How to stretch a tiny sustainability budget

Greener Museums operated from 2008 to 2012 as a sustainability company that served museums and the cultural sector. It worked with museums of all kinds and sizes, all over the world, to help accelerate progress towards sustainability. Today its website serves as an archive containing case studies, newsletters and resources. Here are just a few of its tips on stretching a tiny sustainability budget.

Case study

  • Warrington Museum switch-off campaign: The museum office consumption averaged about 20.4Kwh per day before any action was taken.  Colleagues were encouraged to take action by setting up a white board to show staff their weekly energy consumption, reminding staff to control their energy use by leaving lights off longer, turning off printers when not in use etc. and offering a green prize draw gift as an incentive.
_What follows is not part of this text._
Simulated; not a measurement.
{"formula": "BaPt2GaGe", "space_group": "P4/nmm", "property": "electric field gradients and quadrupole couplings", "method": {"name": "r²SCAN", "program": "our DFT code", "known_error": "In our tests on 74 crystals, 83 quadrupole couplings of various elements lay typically 10% from the measured ones, and within 25% four times in five, though small ones can be far off."}, "notes": ["The gradients are for atoms at rest. Vzz is the tensor's principal value of largest size. A coupling is the size of eQVzz/h, for the isotope's tabulated quadrupole moment Q (Stone, IAEA, INDC(NDS)-0833, 2021). A site's number counts its element's sites in the structure's order. The gradients are calculated with harder PAW data than usual, which can change the gradients at elements other than Pt by about a tenth.", "Spin–orbit coupling is left out, which can move the gradients at and beside Pt. In our tests it moved some heavy elements' by next to nothing, and Bi's in Bi₂Se₃ by over half."], "caution": "Some of these results are doubtful; see the notes after them.", "values": {"sites": {"Ba": {"Vzz_1e21_V_per_m2": null}, "Ga": {"Vzz_1e21_V_per_m2": -1.49, "asymmetry": 0.0, "isotope": "69Ga", "quadrupole_coupling_size_MHz": 6.16, "highest_NQR_line_MHz": 3.08}, "Ge": {"Vzz_1e21_V_per_m2": -0.05, "asymmetry": 0.0, "isotope": "73Ge", "quadrupole_coupling_size_MHz": 0.248, "highest_NQR_line_MHz": 0.041}}}, "structure": {"origin_choice": 2, "cell": {"a": 4.479, "c": 10.49}, "sites": [["Ba", "2c", 0.25, 0.25, 0.2506], ["Pt", "2a", 0.75, 0.25, 0], ["Pt", "2c", 0.25, 0.25, 0.6253], ["Ga", "2b", 0.75, 0.25, 0.5], ["Ge", "2c", 0.25, 0.25, 0.8827]], "relaxed_in": "r²SCAN", "starting_structure": "a calculated one from the Open Quantum Materials Database"}, "ground_state": {"method": "r²SCAN", "program": "our DFT code", "energy_above_hull_meV_per_atom": 61, "magnetic_order": "none"}, "notes_on_the_results": {"notes": ["In 10²¹ V/m², Vzz comes out as −0.03 (asymmetry 0.00) at Ba. That isn't given as a value, since it changes much with the k-points.", "By Löwdin's projections, Pt1's d orbitals hold 9.01 electrons, and dxy + dx²−y² − (dxz + dyz)/2 − dz² is −0.05, with z along the axis of Vzz; Pt2's d orbitals hold 9.05 electrons, and dxy + dx²−y² − (dxz + dyz)/2 − dz² is −0.02, with z along the axis of Vzz. These counts move charge from anions to cations, so they compare only between sites with like neighbours, and to about 0.03 electron. A positive imbalance makes Vzz more positive, but uneven p orbitals, which aren't counted, often outweigh it.", "The gradient at Pt1 and Pt2 is what is left of large parts that cancel. In our repeats of gradients over 0.3 × 10²¹ V/m² that passed our other checks, our DFT code's and VASP's sizes differed by over a quarter at 3 of 36 sites of Pd and 12 of 55 of Pt.", "At Ga and Ge, a coarser mesh of k-points may change the gradient by up to a quarter, or by 0.04 × 10²¹ V/m² where it is small."]}, "run_times": {"this_property": ["Our DFT code, r²SCAN single point with electric field gradients (10 atoms, 1,960 k-points, 800 eV cutoff): 60 s on 16 vCPUs (AMD EPYC).", "Our DFT code, r²SCAN single point with electric field gradients (10 atoms, 864 k-points, 800 eV cutoff): 2.2 min on 4 vCPUs (AMD EPYC).", "Our DFT code, r²SCAN single point (10 atoms, 432 k-points): 33 s on 4 vCPUs (AMD EPYC).", "Together these used 27 vCPU-minutes."]}}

In just the first month they reduced electricity consumption to 17.6Kwh which was a saving of around 14%. In 2009/10 spending on elecrticity in the office area was £2,219 on their electricity bills. This was reduced in 2010/11 by £266, nearly 12% of the utility bill. Although this number might seem small, it’s huge for a small museum.

Top tips

  • One of the first things to do is measure, monitor and report your electricity and gas utility costs. The important thing is that more than just the person who pays the bill knows what the cost actually is. If you want people to make a change in their behaviour you need to give them a reason to do so. Museums who have started by just telling staff how much the museum spends each month on electricity and gas have seen immediate reductions in energy use, ranging from 10-14%. If you’ve ever started watching your own personal spending you’ll know why this works! Just seeing what you spend helps you to find places to save.
  • Next identify some simple, easy, fast, and free things they can do to cut those bills. You could do a quick and easy campaign, just around these items. Some good examples are turning the lights on later in the spring and summer, when there is plenty of daylight available. Another idea is to make sure all of your computers, monitors, copiers, printers and faxes are turned off at night.
  • Finally, make sure you are working with colleagues. You want to find out what might already be happening. There is usually an individual in the museum who has a great idea or system for saving energy, but they don’t tell anyone! Sharing knowledge is really important, especially when you’ve got a tiny budget. You need leverage the expertise of those around you.